Haaretz
Tishrei 28, 5765
In the backyard of an apartment building was a
cat in heat whose wailing kept the neighbors awake all night. They took it
to the vet and had it spayed, but to their surprise, the cat wailed louder
and longer than ever. "But you're not in heat anymore," one of the
neighbors asked it, "so what's all the racket?" "Now I'm a consultant,"
said the cat.
Since his move from head of the prime minister's
bureau to part-time consultant, Dov Weisglass likes to brag about the days
when he was Sharon's right and left hand, about how he was Sharon's
personal emissary to the White House and his full-time secret adviser on
matters that could make or break the future of the state. A kind of
Kissinger plus.
Weisglass has forgotten the rule that those who
bypass foreign ministers, defense ministers, cabinets and ambassadors, and
speak directly in the name of the government, have an obligation to be
discreet. Like Simcha Dinitz and Yaakov Herzog in the days of Golda Meir.

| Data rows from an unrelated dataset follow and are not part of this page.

crystal; case; functional; remark; result
amorphous indium zinc oxide with an atomic In:Zn ratio of 1:3; Zn atom (bonded to 4 O at 2.00 to 2.11 Å), pristine structure from quench run 4; HSE06 on r2SCAN geometries; "such values missed their lab check; a learned potential made the glass"; quadrupole coupling C_Q of ⁶⁷Zn -18.3 MHz
amorphous multicomponent oxide with In, Ga and Zn cations in a mole ratio of 1:3:6; "Zn atom (bonded to 4 O; 3.28 Å from the defect) at an O vacancy holding one H (charge +1; as H on metal; the missing O was bonded to 1 Ga and 3 Zn; nearest metals Zn at 1.8 Å, Zn at 1.9 Å, Zn at 2.3 Å, Ga at 2.8 Å and Zn at 3.3 Å)"; r2SCAN meta-GGA; "such values missed their lab check; a learned potential made the glass"; "quadrupole coupling C_Q of ⁶⁷Zn -15.8 MHz; field-gradient asymmetry η 0.72"
InGaZnO4 (amorphous, low density, 5.53 g/cm³); "Zn atom (bonded to 4 O; 3.52 Å from the defect) at an O vacancy (charge +2; the missing O was bonded to 3 In and 1 Zn; nearest metals In at 2.2 Å, In at 2.4 Å, In at 2.8 Å, In at 3.3 Å and Zn at 3.5 Å)"; LAK on r2SCAN geometries; "such values missed their lab check; a learned potential made the glass; includes a lasting rearrangement of the glass; the sign means little, as η is near 1"; quadrupole coupling C_Q of ⁶⁷Zn -21.3 MHz
amorphous multicomponent oxide with In, Ga and Zn cations in a mole ratio of 5:1:3; Zn atom (bonded to 4 O at 1.93 to 2.11 Å), pristine structure from quench run 2; LAK on r2SCAN geometries; "such values missed their lab check; a learned potential made the glass"; quadrupole coupling C_Q of ⁶⁷Zn 30.1 MHz
amorphous In-Ga-Zn oxide (In:Ga:Zn = 1:1:2); "Zn atom (bonded to 4 O; to 5 O without the defect; 2.27 Å from the defect) at an O vacancy holding one H (charge +1; as H on metal; the missing O was bonded to 1 In and 3 Zn; nearest metals Zn at 1.8 Å, In at 2.1 Å, Zn at 2.3 Å, Zn at 2.5 Å and Zn at 3.6 Å)"; LAK on r2SCAN geometries; "such values missed their lab check; a learned potential made the glass"; quadrupole coupling C_Q of ⁶⁷Zn 23.7 MHz
amorphous multicomponent oxide with In, Ga and Zn cations in a mole ratio of 2:1:3; Zn atom (bonded to 4 O at 1.90 to 2.05 Å), pristine structure from quench run 2; LAK on r2SCAN geometries; "such values missed their lab check; a learned potential made the glass"; quadrupole coupling C_Q of ⁶⁷Zn -22.0 MHz
amorphous indium zinc oxide with an atomic In:Zn ratio of 5:1; Zn atom (bonded to 4 O at 1.92 to 2.00 Å), pristine structure from quench run 2; r2SCAN with semicore states; "such values missed their lab check; a learned potential made the glass"; quadrupole coupling C_Q of ⁶⁷Zn -21.9 MHz
amorphous multicomponent oxide with In, Ga and Zn cations in a mole ratio of 1:1:4; "Zn atom (bonded to 3 O; to 4 O without the defect; 2.46 Å from the defect) at an O vacancy (charge +2; the missing O was bonded to 1 In and 3 Zn; nearest metals In at 2.0 Å, Zn at 2.4 Å, Zn at 2.4 Å, Zn at 2.5 Å and Zn at 3.1 Å)"; r2SCAN meta-GGA; "such values missed their lab check; a learned potential made the glass"; "quadrupole coupling C_Q of ⁶⁷Zn 52.0 MHz; field-gradient asymmetry η 0.45"
amorphous indium zinc oxide with an atomic In:Zn ratio of 1:2; Zn atom (bonded to 4 O at 1.91 to 2.07 Å), pristine structure from quench run 1; LAK on r2SCAN geometries; "such values missed their lab check; a learned potential made the glass; the sign means little, as η is near 1"; quadrupole coupling C_Q of ⁶⁷Zn 20.4 MHz
amorphous In-Zn oxide (In:Zn = 1:5); "Zn atom (bonded to 4 O; 3.75 Å from the defect) at interstitial H (charge -1; as H on metal; nearest metals Zn at 1.6 Å, In at 2.1 Å, Zn at 2.6 Å, Zn at 3.2 Å and Zn at 3.2 Å)"; HSE06 on r2SCAN geometries; "such values missed their lab check; a learned potential made the glass; usually not the lowest form at this charge"; quadrupole coupling C_Q of ⁶⁷Zn 25.8 MHz
amorphous indium zinc oxide with an atomic In:Zn ratio of 1:1; Zn atom (bonded to 4 O at 1.94 to 2.04 Å), pristine structure from quench run 4; r2SCAN meta-GGA; "such values missed their lab check; a learned potential made the glass"; "quadrupole coupling C_Q of ⁶⁷Zn 15.6 MHz; field-gradient asymmetry η 0.83"
amorphous multicomponent oxide with In, Ga and Zn cations in a mole ratio of 5:1:6; "Zn atom (bonded to 4 O; 3.58 Å from the defect) at an O vacancy holding one H (charge +1; as H on metal; the missing O was bonded to 1 In, 1 Ga and 1 Zn; nearest metals Ga at 1.8 Å, Zn at 2.0 Å, In at 2.5 Å, Zn at 3.3 Å and In at 3.8 Å)"; LAK on r2SCAN geometries; "such values missed their lab check; a learned potential made the glass"; quadrupole coupling C_Q of ⁶⁷Zn 16.5 MHz
amorphous gallium zinc oxide with an atomic Ga:Zn ratio of 1:5; Zn atom (bonded to 5 O at 1.93 to 2.34 Å), pristine structure from quench run 2; r2SCAN with semicore states; "such values missed their lab check; a learned potential made the glass"; quadrupole coupling C_Q of ⁶⁷Zn -31.6 MHz
amorphous In-Zn oxide (In:Zn = 2:1); Zn atom (bonded to 4 O at 1.94 to 2.00 Å), defect-free, quenched sample 1; r2SCAN with semicore states; "such values missed their lab check; a learned potential made the glass; the sign means little, as η is near 1"; quadrupole coupling C_Q of ⁶⁷Zn -19.3 MHz
amorphous gallium zinc oxide with an atomic Ga:Zn ratio of 1:2; Zn atom (bonded to 5 O at 1.94 to 2.45 Å), pristine structure from quench run 1; LAK on r2SCAN geometries; "such values missed their lab check; a learned potential made the glass"; quadrupole coupling C_Q of ⁶⁷Zn -13.8 MHz
amorphous gallium zinc oxide with an atomic Ga:Zn ratio of 2:1; Zn atom (bonded to 4 O at 1.91 to 2.09 Å), pristine structure from quench run 1; LAK on r2SCAN geometries; "such values missed their lab check; a learned potential made the glass"; quadrupole coupling C_Q of ⁶⁷Zn 27.8 MHz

To paraphrase an old saying, when an adviser chucks a stone into the pond,
even a thousand spin doctors won't be able to fish it out.
In
telling Ari Shavit (Haaretz Magazine, October 8) that the disengagement
plan is a way of freezing the political process and preventing the
establishment of a Palestinian state, Weisglass has ultimately portrayed
Sharon as a cheat and a liar, and dragged the country into a whirlwind of
denials and apologies.
Dov, or Dubi, as his friends call him,
landed the job as Sharon's bureau chief, alter ego and buddy as a complete
surprise, thanks to a long-standing personal friendship. The guy does a
better imitation of Sharon than Eli Yatzpan. Until his appointment, the
relationship revolved chiefly around legal advice. It was Weisglass who
advised Sharon to sue Uzi Benziman and Haaretz over their insinuations
regarding his actions in Lebanon - a case he lost in every court it
reached. Weisglass's strength as Sharon's bureau chief lay not in any
special political savvy but in his knack for making friends with people
with the help of his sense of humor.
The same way that David Levy,
when he was foreign minister, used to boast that he and U.S. Secretary of
State James Baker were on a first-name basis, Weisglass boasted to Shavit
that Condoleezza calls him "Dubi" and he calls her "Condi." He describes
her as a fabulous woman: intelligent, honest, highly educated and also
incredibly nice. All he left out was whether she can cook and
bake.
But most of all, he can't stop marveling at how closely they
keep in touch. Sometimes they speak on the phone every day, and if not,
then certainly once a week. Once a month, they meet - he's made 20 trips
at last count - and they sit together for at least an hour and a half. Who
can top a relationship like that? "Ask Marit, who's been the secretary for
a bunch of prime ministers," he says. "For the Americans, it's convenient
to have someone sitting at the prime minister's throat." A weird way to
describe where he sits (or stands) as the head of an office, but probably
better than some other part of Sharon's anatomy.
Like the Israeli
writer Dahn Ben Amotz, who used to name-drop and then add "oh, they love
me," Weisglass can't get over how they're treating him. He walks around
the White House and everyone knows him, from the Marine posted at the door
to the secretaries and the girls in the office. In answer to Shavit's
question if he ever bumped into Bush, Weisglass is discreet: "I have, but
I'd rather not talk about it. What I will say is that the president is a
very charming fellow with a good sense of humor." In that department,
Weisglass knows his stuff. Not only does he tell jokes, he says, but
people repeat them. The question is whether the message comes through
intact.
One of the remarks that got people hot under the collar was
Weisglass's reference to the chemical solution formaldehyde. For the
uninitiated, this is the solution that cadavers and body parts are stored
in. Weisglass described disengagement as the formaldehyde in which the
president's plan will be steeped to keep the political process with the
Palestinians from advancing.
So Bush laughed at his jokes, but the
main thing is this invention he's come up with to freeze the political
process and keep a Palestinian state from coming into being. "The settlers
should be dancing a jig around the Prime Minister's Office," Weisglass
rightly says.
By the time the Palestinians turn into enlightened
Finns, we can be sure the Messiah will have arrived. And who will be his
adviser on earth if not Condi's friend, the inventor.